Ahead of the impending implementation of President Joe Biden’s latest student loan forgiveness plan, a new report published Wednesday alleges that the program is illegal and defies congressional authority.
Biden’s Saving on a Valuable Education (SAVE) plan is an income-driven repayment program that will cost an estimated $156 billion over the course of ten years and will go into full effect on July 1, according to Politico. A new report from DFI, a nonprofit focused on educational and labor policies, however, claims that the president’s plan is “illegal” and has “claimed legal authority far outside what Congress intended” when it approved the ability for the secretary of education to forgive limited amounts of student debt via income payments.
“Congress intended income-driven repayment to be a flexible repayment option with a last-resort loan forgiveness benefit that imposed negligible costs on taxpayers,” Jason Delisle, the report’s author, said in a press release. “The Biden administration’s SAVE plan runs roughshod over those intentions, and it may not survive pending legal challenges as a result.”
The SAVE plan sets payments based on 5% of an undergraduate’s income and also eliminates unpaid interest each month, according to the report. Total loan forgiveness can occur as soon as ten years into the program for those with debt under $12,000, whereas previously the plans required 20 to 25 years of payments before loan forgiveness was approved.
The report argues that when Congress approved income-driven repayments for student loans it did not intend for participants to “have balances canceled after 10 to 20 years of repayment, including months when their payments were $0.”

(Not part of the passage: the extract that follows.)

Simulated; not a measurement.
{"material": "amorphous SiO₂/largely crystalline HfO₂ with an oxide layer of 75% Li and 25% W", "family": "dipole layers between amorphous silica and largely crystalline hafnia", "design": {"dopant": "Li", "codopant": "W", "share": 25}, "added_cations_1e14_per_cm2": {"Li": 5.44, "W": 1.81}, "method": "Learned potentials made this structure. NEP89 quenched the two films, and PET-MAD relaxed them, and then, with every mass set to 25 u, melted the middle of the stack at 5000 K, held it at 3200 K for 4.5 ps, cooled it to 1400 K in 9 ps and then to 100 K, and relaxed it. r²SCAN at 500 eV (PAW, Γ point, dipole correction) then relaxed it for up to 12 steps, towards 0.12 eV/Å. Atoms tagged 0 stayed where the potentials put them, and those tagged 2 moved as one body. The undoped stacks' and crystalline oxides' values were calculated beforehand in the DFT code, with the same PAW files. A threshold shift is the vacuum step of a blank, which is the same stack with a layer of HfO₂, less this stack's.", "check_against_measurements": "This method missed its check: for six elements, differences between mean shifts were 0.32 V off, where 0.25 was allowed and predicting no change gives 0.44. That supports a large change's direction, and not its size. The other quantities are unchecked. No measured shift was compared for Li. No measured shift was compared for W.", "limits": "There is no silicon channel, gate metal or fixed charge, and the layer was put at the interface by hand. The potentials have no explicit long-range electrostatics. PET-MAD's energies favour large dipoles more than r²SCAN's do, so it probably exaggerates differences between layers. The slab's free faces can set its gap. The melt's height is fixed by an assumed volume for each oxide, which the added thickness mostly repeats.", "note": "This is one small glass. Its step scatters from glass to glass by 0.6 to 1.2 V, depending on the layer, so only the mean of many is a prediction. A state's shares are as the DFT code divides it among the atoms, and another division would give other shares.", "zero_of_the_shifts": "The blank only adds HfO₂ to HfO₂, which should shift nothing, yet its vacuum step lies 0.26 ± 0.05 V from that of the stack with no layer, for an unknown cause. So the zero of these shifts is unsure by about that much, and those from the blank were mostly more negative than the measured ones.", "threshold_shift_of_all_cells_V": {"mean": -0.741, "standard_error": 0.079, "cells": 127, "mean_from_the_stack_with_no_layer": -0.474}, "r2SCAN": {"vacuum_step_hafnia_less_silica_eV": -0.508, "slab_gap_eV": 2.706, "highest_filled_state_shares": {"O": 0.93, "Si": 0.0, "Hf": 0.05, "Li": 0.02, "W": 0.0}, "lowest_empty_state_shares": {"O": 0.4, "Si": 0.02, "Hf": 0.02, "Li": 0.01, "W": 0.55}, "threshold_shift_V": -1.1, "largest_force_left_eV_per_angstrom": 0.077, "dopants": {"Li": {"effective_coordination_number": 3.19, "oxygen_bond_angstrom": 1.921, "share_of_its_oxygens_on_Si": 0.27, "share_of_its_oxygens_on_Hf": 0.8}, "W": {"effective_coordination_number": 4.45, "oxygen_bond_angstrom": 1.827, "share_of_its_oxygens_on_Si": 0.2, "share_of_its_oxygens_on_Hf": 0.6}}, "Si_O_Si_bridges": 44, "oxygens_on_one_Si": 8, "O_O_bonds": 0}, "structure_from_the_learned_potentials": {"cell_angstrom": [10.5, 10.5, 28.0], "elements": "O O O Si O Si O Si O O O Si Si O Si O Si O O Si O O O Si Si O O O Si Si O Si O Si O Si O Si O Si O O Si O Si O O O O Si O O O O O O O O O O Si O Si O Si O O O O O Si O Hf Hf O Hf O O O O O O Hf O Hf Hf O Hf O Hf O O O O O Hf Hf Hf O O Hf O Hf O O O O Hf Hf O O O Hf O O O Hf O O Hf O O O Hf O O O O O O Hf O Hf O O O Hf O O Hf O O Hf O O O Li O O W Li Li Li O W Li O O O O Li", "tags": "11101001101000111110100100000011100101010110010010110101001111001000111022211212212212111122111211121212112121212212112221222121211121221212122111111111111111111", "positions_angstrom": [[2.814, 5.735, 9.859], [3.004, 1.428, 11.82], [4.437, 0.747, 9.748], [3.048, 6.274, 8.37], [5.784, 5.661, 9.637], [3.704, 4.766, 5.904], [3.866, 1.414, 7.415], [2.26, 0.424, 12.908], [0.066, 8.678, 11.968], [5.513, 8.206, 5.29], [7.265, 6.527, 11.588], [8.765, 9.824, 6.222], [5.03, 0.634, 8.232], [2.208, 0.648, 5.466], [1.613, 8.347, 11.555], [3.131, 0.763, 14.209], [5.594, 7.116, 8.909], [8.127, 8.841, 11.009], [8.402, 1.67, 9.767], [8.962, 6.721, 6.414], [3.641, 4.963, 12.434], [8.94, 5.704, 7.693], [10.147, 10.12, 5.378], [2.518, 5.483, 11.453], [7.987, 1.631, 8.209], [7.657, 6.452, 5.443], [0.04, 3.918, 8.85], [5.44, 9.821, 7.34], [5.764, 9.775, 5.733], [8.961, 4.293, 8.49], [2.562, 9.44, 12.285], [6.384, 9.098, 14.231], [1.891, 0.449, 9.611], [3.611, 1.467, 5.814], [2.461, 5.691, 5.301], [6.804, 8.07, 11.385], [8.666, 0.412, 7.412], [9.239, 1.855, 11.111], [1.766, 6.825, 7.548], [1.073, 9.706, 9.084], [6.324, 6.992, 7.487], [8.14, 4.543, 9.868], [3.001, 1.421, 10.186], [6.371, 1.542, 8.282], [6.106, 6.777, 5.882], [9.125, 0.439, 11.921], [8.414, 3.063, 7.56], [5.112, 5.533, 5.478], [1.678, 8.436, 9.913], [1.471, 6.856, 5.939], [5.989, 8.231, 9.998], [10.056, 9.864, 9.646], [4.819, 0.511, 5.138], [5.959, 7.79, 15.124], [8.879, 8.308, 6.818], [6.448, 4.18, 11.849], [3.632, 4.993, 7.525], [3.628, 3.132, 5.492], [2.017, 6.91, 12.07], [0.253, 2.209, 10.8], [9.509, 9.543, 11.128], [5.5, 10.369, 14.688], [1.202, 9.896, 5.884], [1.726, 8.403, 5.405], [6.919, 5.217, 10.696], [1.096, 9.805, 7.489], [4.09, 7.516, 8.568], [7.354, 10.024, 5.406], [8.645, 2.942, 12.132], [2.496, 2.892, 9.691], [1.006, 3.469, 10.1], [10.402, 6.494, 5.672], [4.111, 9.377, 22.428], [9.368, 9.372, 22.44], [5.258, 0.624, 22.862], [3.043, 9.319, 18.656], [1.726, 4.132, 19.238], [0.332, 2.372, 21.044], [3.994, 0.694, 18.856], [5.583, 5.876, 21.043], [5.254, 4.127, 22.857], [4.108, 7.37, 18.308], [4.107, 5.873, 22.428], [8.114, 2.372, 20.857], [3.669, 0.532, 16.108], [1.449, 0.624, 21.326], [7.174, 4.014, 19.238], [5.775, 7.848, 17.149], [2.286, 1.945, 16.889], [7.827, 5.877, 18.721], [0.334, 9.374, 21.045], [8.109, 5.876, 20.857], [1.511, 0.768, 19.178], [8.997, 5.032, 17.311], [4.999, 1.927, 16.597], [1.444, 7.623, 21.322], [5.493, 3.953, 16.792], [8.206, 2.168, 18.759], [6.873, 7.669, 19.191], [2.818, 0.629, 22.801], [9.574, 0.413, 14.328], [0.011, 7.618, 22.855], [2.728, 5.899, 18.731], [5.253, 7.624, 22.859], [7.966, 9.522, 14.23], [4.721, 4.558, 15.193], [8.072, 0.624, 22.819], [8.392, 9.213, 18.74], [4.108, 2.373, 22.43], [7.017, 0.571, 19.204], [2.857, 5.87, 20.839], [2.074, 9.888, 16.986], [1.445, 4.122, 21.323], [2.862, 9.385, 20.84], [7.398, 2.748, 16.928], [5.589, 9.377, 21.049], [9.169, 3.32, 15.958], [9.955, 10.045, 16.041], [2.814, 4.125, 22.796], [9.366, 2.37, 22.44], [0.329, 5.871, 21.04], [9.901, 2.651, 17.759], [8.068, 7.625, 22.813], [6.699, 4.125, 21.339], [0.011, 4.121, 22.858], [6.381, 5.848, 17.303], [2.861, 2.372, 20.839], [10.446, 4.835, 15.393], [2.815, 7.626, 22.791], [7.593, 4.419, 14.572], [0.503, 0.831, 17.26], [9.329, 7.351, 18.126], [9.363, 5.87, 22.439], [7.32, 9.157, 17.111], [8.068, 4.123, 22.813], [8.118, 9.382, 20.858], [2.944, 2.404, 18.727], [0.015, 0.621, 22.86], [1.766, 7.681, 19.266], [6.703, 0.625, 21.343], [9.451, 0.361, 18.585], [5.588, 2.374, 21.049], [6.698, 7.625, 21.34], [9.937, 7.435, 15.404], [4.06, 4.197, 18.192], [5.68, 2.407, 13.586], [4.554, 5.916, 13.908], [10.451, 1.903, 15.436], [0.728, 0.55, 13.241], [10.32, 6.227, 16.566], [4.815, 0.773, 13.2], [3.969, 3.625, 13.689], [6.491, 1.315, 15.46], [1.538, 6.248, 17.085], [7.201, 3.255, 13.312], [5.614, 0.485, 18.052], [6.019, 8.68, 12.649], [8.133, 1.928, 14.419], [1.177, 4.542, 11.29], [4.596, 9.508, 17.144], [8.662, 8.727, 15.794]]}, "structure_after_r2SCAN": {"cell_angstrom": [10.5, 10.5, 28.0], "elements": "O O O Si O Si O Si O O O Si Si O Si O Si O O Si O O O Si Si O O O Si Si O Si O Si O Si O Si O Si O O Si O Si O O O O Si O O O O O O O O O O Si O Si O Si O O O O O Si O Hf Hf O Hf O O O O O O Hf O Hf Hf O Hf O Hf O O O O O Hf Hf Hf O O Hf O Hf O O O O Hf Hf O O O Hf O O O Hf O O Hf O O O Hf O O O O O O Hf O Hf O O O Hf O O Hf O O Hf O O O Li O O W Li Li Li O W Li O O O O Li", "tags": "11101001101000111110100100000011100101010110010010110101001111001000111022211212212212111122111211121212112121212212112221222121211121221212122111111111111111111", "positions_angstrom": [[2.816, 5.691, 9.841], [3.034, 1.39, 11.81], [4.45, 0.712, 9.741], [3.048, 6.274, 8.37], [5.76, 5.6, 9.613], [3.704, 4.766, 5.904], [3.866, 1.414, 7.415], [2.345, 0.308, 12.85], [0.133, 8.603, 11.956], [5.513, 8.206, 5.29], [7.109, 6.402, 11.652], [8.765, 9.824, 6.222], [5.03, 0.634, 8.232], [2.208, 0.648, 5.466], [1.663, 8.25, 11.51], [3.242, 0.518, 14.155], [5.591, 7.071, 8.912], [8.234, 8.568, 11.005], [8.402, 1.626, 9.758], [8.962, 6.721, 6.414], [3.703, 4.873, 12.38], [8.94, 5.704, 7.693], [10.147, 10.12, 5.378], [2.552, 5.396, 11.436], [7.987, 1.631, 8.209], [7.657, 6.452, 5.443], [0.04, 3.918, 8.85], [5.44, 9.821, 7.34], [5.764, 9.775, 5.733], [8.961, 4.293, 8.49], [2.646, 9.348, 12.174], [6.493, 8.955, 14.213], [1.932, 0.336, 9.645], [3.611, 1.467, 5.814], [2.461, 5.691, 5.301], [6.819, 7.973, 11.384], [8.666, 0.412, 7.412], [9.273, 1.748, 11.085], [1.766, 6.825, 7.548], [1.087, 9.632, 9.078], [6.324, 6.992, 7.487], [8.134, 4.546, 9.86], [3.01, 1.365, 10.184], [6.371, 1.542, 8.282], [6.106, 6.777, 5.882], [9.118, 0.311, 11.861], [8.414, 3.063, 7.56], [5.112, 5.533, 5.478], [1.673, 8.326, 9.864], [1.471, 6.856, 5.939], [6.027, 8.181, 9.989], [10.063, 9.772, 9.622], [4.819, 0.511, 5.138], [6.042, 7.606, 15.027], [8.879, 8.308, 6.818], [6.466, 3.988, 11.794], [3.632, 4.993, 7.525], [3.628, 3.132, 5.492], [2.043, 6.818, 12.054], [0.273, 2.107, 10.724], [9.54, 9.41, 11.104], [5.641, 10.221, 14.739], [1.202, 9.896, 5.884], [1.726, 8.403, 5.405], [6.862, 5.109, 10.702], [1.096, 9.805, 7.489], [4.09, 7.516, 8.568], [7.354, 10.024, 5.406], [8.722, 2.843, 12.111], [2.49, 2.812, 9.636], [1.013, 3.398, 10.073], [10.402, 6.494, 5.672], [4.247, 9.148, 22.333], [9.504, 9.143, 22.345], [5.394, 0.395, 22.767], [3.168, 9.059, 18.564], [1.848, 3.9, 19.143], [0.468, 2.143, 20.948], [4.093, 0.455, 18.76], [5.719, 5.647, 20.948], [5.39, 3.897, 22.762], [4.239, 7.129, 18.223], [4.243, 5.644, 22.332], [8.25, 2.143, 20.762], [3.81, 0.309, 16.063], [1.585, 0.395, 21.23], [7.298, 3.79, 19.141], [5.904, 7.624, 17.072], [2.395, 1.726, 16.796], [7.957, 5.642, 18.624], [0.471, 9.144, 20.95], [8.245, 5.646, 20.761], [1.611, 0.586, 19.086], [9.148, 4.82, 17.24], [5.089, 1.746, 16.582], [1.58, 7.393, 21.226], [5.603, 3.765, 16.712], [8.322, 1.94, 18.663], [7.01, 7.443, 19.089], [2.954, 0.399, 22.705], [9.678, 0.249, 14.252], [0.147, 7.389, 22.76], [2.855, 5.655, 18.639], [5.39, 7.395, 22.763], [8.077, 9.33, 14.169], [4.798, 4.388, 15.135], [8.208, 0.395, 22.723], [8.509, 8.996, 18.642], [4.244, 2.144, 22.335], [7.15, 0.329, 19.103], [2.993, 5.641, 20.743], [2.204, 9.664, 16.909], [1.581, 3.893, 21.228], [2.999, 9.156, 20.745], [7.509, 2.538, 16.842], [5.725, 9.148, 20.953], [9.283, 3.139, 15.886], [10.11, 9.841, 15.918], [2.95, 3.896, 22.701], [9.502, 2.14, 22.344], [0.465, 5.642, 20.944], [10.007, 2.43, 17.676], [8.205, 7.395, 22.718], [6.835, 3.895, 21.244], [0.147, 3.892, 22.762], [6.519, 5.629, 17.207], [2.997, 2.142, 20.744], [10.543, 4.641, 15.297], [2.951, 7.397, 22.695], [7.64, 4.255, 14.54], [0.631, 0.618, 17.168], [9.469, 7.137, 17.995], [9.499, 5.641, 22.344], [7.457, 8.927, 17.0], [8.204, 3.894, 22.718], [8.254, 9.152, 20.762], [3.071, 2.182, 18.629], [0.151, 0.392, 22.765], [1.891, 7.451, 19.172], [6.839, 0.396, 21.247], [9.574, 0.122, 18.472], [5.724, 2.145, 20.954], [6.834, 7.396, 21.245], [10.129, 7.249, 15.292], [4.183, 4.002, 18.116], [5.74, 2.212, 13.534], [4.66, 5.782, 13.883], [10.543, 1.72, 15.348], [0.805, 0.463, 13.126], [10.457, 6.042, 16.472], [4.948, 0.55, 13.218], [4.041, 3.483, 13.612], [6.622, 1.174, 15.489], [1.677, 6.022, 16.986], [7.252, 3.085, 13.279], [5.722, 0.262, 17.998], [6.07, 8.693, 12.611], [8.198, 1.745, 14.329], [1.22, 4.438, 11.283], [4.73, 9.276, 17.09], [8.826, 8.515, 15.694]]}, "run_times": ["melt and quench of 2 cells with the learned potential PET-MAD, 64 runs (161 atoms): 2,930 to 5,419 s each on 4 vCPUs (AMD EPYC, Intel Xeon).", "r²SCAN relaxation, 127 runs (161 atoms): 95 to 744 s each on 16 vCPUs (AMD EPYC, Intel Xeon).", "HSE06 single point, 4 runs (161 atoms): 447 to 603 s each on 16 vCPUs (AMD EPYC, Intel Xeon)."]}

“Lawmakers did not originally intend for loan forgiveness to be a major benefit of income-driven plans and intended borrowers to repay for 20 or 25 years before having debt canceled,” the report states.
Additionally, the report claims that the law was initially intended to apply only to “low-income students” but that the Biden administration has done away with this provision and allowed the forgiveness to extend to students well into the middle and upper-middle class.
The Supreme Court struck down the administration’s previous attempt to enact widespread student loan relief for 40 million Americans in June 2023, ruling that the secretary of education did not have emergency authority to cancel student debt through the Health and Economic Recovery Omnibus Emergency Solutions (HEROES) Act.
“It’s a pattern with this administration to stretch the law to the breaking point, and then hope both that Congress will be gridlocked and unable to respond and that no one will challenge them successfully in the courts,” Jim Blew, a co-founder of DFI, said in the press release. “We hope the courts, if not Congress, will let the administration know it cannot create a plan like SAVE and use federal student aid to buy votes and cater to special interests.”
The Department of Education did not immediately respond to the Daily Caller News Foundation’s request for comment.